Training for teachers in Wales is 'chaotic', says Huw Lewis
The training system for teachers in Wales is "chaotic" and needs "order", Education Minister Huw Lewis has said.
He told the BBC's Sunday Politics Wales programme teachers must "step up to the challenge" of changes to their training and professional development.
Mr Lewis also pledged new Wales-only GCSEs, due to start next year, would be "robust" and "tough".
Since September, schools have had a legal duty to explain how they meet staff professional development needs.
It is part of a "new deal" on teacher training, launched earlier this year, and follows concerns raised by the international think tank, the Organisation for Economic Co-operation and Development (OECD).
Mr Lewis told the programme: "... it's quite often difficult for a teacher in a very busy school environment to be able to steer themselves in terms of career development through what is a maze of multiple courses on offer.

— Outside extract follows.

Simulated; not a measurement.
{"formula": "YCuSe2", "space_group": "C2/m", "property": "point defect", "of": {"defect": "N on Se's site", "site": ["Se", "4i", 0.3805, 0, 0.7058]}, "method": {"name": "HSE06 supercell at one k-point, with the atoms held where r²SCAN left them after a search in PBEsol, and corrected for its size", "program": "VASP 6.6.1, with our DFT code for the band gap and the permittivities, and pydefect 0.10.1 for the correction"}, "notes": ["Only the nearest neighbours are listed, so longer bonds may be left out.", "A shallow level's depth isn't the hybrid's own, since the model takes its mass and permittivity from the study in r²SCAN.", "The remaining notes are on the crystal's structure and ground state.", "r²SCAN puts Cu's and Ag's filled d levels too high, so such a compound's gap is typically 0.6 to 1.1 eV too narrow, and can close."], "caution": "Some of these results are doubtful; see the notes after them.", "values": {"host_band_gap_eV": 1.97, "stable_charges": [0, -1], "transition_levels": [{"charges": "0/-1", "above_valence_band_eV": 0.04, "below_conduction_band_eV": 1.93, "kind": "shallow acceptor"}]}, "structure": {"cell": {"a": 14.556, "b": 4.07, "c": 7.088, "beta": 117.98}, "sites": [["Y", "4i", 0.2496, 0, 0.255], ["Cu", "4i", 0.0642, 0, 0.4056], ["Se", "4i", 0.1267, 0, 0.7954], ["Se", "4i", 0.3805, 0, 0.7058]], "relaxed_in": "r²SCAN", "starting_structure": "a guess, made by putting other elements into another crystal's structure, and relaxing or resizing it with learned potentials"}, "ground_state": {"method": "r²SCAN", "program": "our DFT code", "energy_above_hull_meV_per_atom": 3, "magnetic_order": "none"}, "notes_on_the_results": {"notes": ["Charges from +1 to −1 were calculated, in a supercell of 48 atoms whose images lie 9.6 Å apart. There, at one mean-value k-point, away from Γ, VASP relaxed ten defect structures with PBEsol, and then, with r²SCAN, the best at each charge that the defect held. A relaxation stops, often at its first step in the second functional, once it is predicted to gain under 4 meV more in the first or 8 meV in the second, and that gain is counted. One that runs out of steps may have up to 50 meV left. The size correction (after Kumagai and Oba) uses a static permittivity of 11.2 to 15.9 by axis. Of two sites it is on the one that is lowest at a charge of −1, by 0.18 eV in PBEsol. Its other charges were started only there, and on another site its levels may differ.", "VASP then ran HSE06 on two of the defect's structures and on the perfect cell, with the atoms held. Those are the states that were stable in r²SCAN or might become so, and the hybrid hasn't tested any other charge. The valence-band top is the perfect cell's highest level, moved by r²SCAN's step from its k-point to the true top, and the gap of 2.0 eV is HSE06's by our DFT code.", "As the Fermi level rises through the gap, the defect's charge goes from 0 to −1. (0/−1) is shallow: no deeper state of its hole was found, and a hydrogen-like model with a calculated band mass of 0.57 free-electron masses binds it by roughly 0.039 eV. No positive state was found to be stable in the gap.", "Counting from the valence-band top, the study from r²SCAN's energies, in the same gap, has (0/−1) shallow, about 0.039 eV from the valence-band top by a hydrogen-like model.", "At a charge of −1, it has 2 Cu at 2.02 Å and 3 Y at 2.30 to 2.35 Å, where Se had 2 Cu at 2.45 Å and 3 Y at 2.85 to 2.88 Å, and lies 0.6 Å off the site, and 2 Cu atoms have moved 0.7 to 0.8 Å towards the defect's site.", "In HSE06 some of the charge is in a band at a charge of 0, so that state is left out.", "These further numbers aren't settled. A state at a charge of 0 isn't counted, since some of the charge is in a band. If it is counted, then by HSE06's own states, at 0 and −1, (0/−1) lies 0.02 eV inside the valence band. The energy of so spread a hole depends on the cell. At its one k-point, the perfect crystal's highest filled level lies 0.22 eV below the valence-band top, and the hole gains up to 0.12 eV by exchange with itself."], "on_the_method": {"known_error": "Only two deep acceptors' levels were checked, which were 0.06 and 0.13 eV deeper than measured."}}, "run_times": {"this_property": ["Our DFT code, r²SCAN single point (8 atoms, 48 k-points): 8 s on 4 vCPUs (Intel Xeon).", "Our DFT code, HSE06 single point with band energies (8 atoms, 108 k-points, bands at 2 k-points): 66 s on 16 vCPUs (AMD EPYC).", "Our DFT code, r²SCAN single point with band energies (8 atoms, 108 k-points, bands at 4 k-points): 11 s on 4 vCPUs (Intel Xeon).", "Our DFT code, r²SCAN DFPT Γ-point phonons, permittivity and Born charges with their ground state (8 atoms, 135 k-points, further k-points of its own for the field's response): 59 s on 16 vCPUs (AMD EPYC).", "pydefect, finite-size charge corrections, 10 runs: 2 to 3 s each on 4 vCPUs, summing to 22 s.", "Its runs, timed or not, include those on the perfect crystal, and the semilocal search for the defect's structures."]}}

"It's very difficult to know where to turn to next if you're aiming for that promotion to be head of department, for instance.
"I want to bring order to that chaos and work alongside the professionals to make sure that we do have a career path that a teacher first of all understands, that is available to every teacher and that they can navigate."
Mr Lewis this week launched a publicity campaign about new maths, English and Welsh GCSEs being launched in Wales next September.
He said employers and universities must be "active partners" in drawing up the new-look qualifications.
The Welsh government had the evidence "to be confident about saying that our new qualifications are robust, they will be portable, and they will be of the very highest level of excellence", he said.
"They are tough qualifications - but that means they are worth having," Mr Lewis added.
£3m is to be spent supporting teachers for the new qualifications.
The qualifications have been endorsed by some business leaders and universities as part of the Welsh government's campaign, but an organisation representing private schools has raised doubts.
The Welsh Independent Schools Council (Wisc) questioned the credibility of the Wales-specific courses, but Mr Lewis said that was a "baseless comment" because Wisc did not know the content of the qualifications at the time.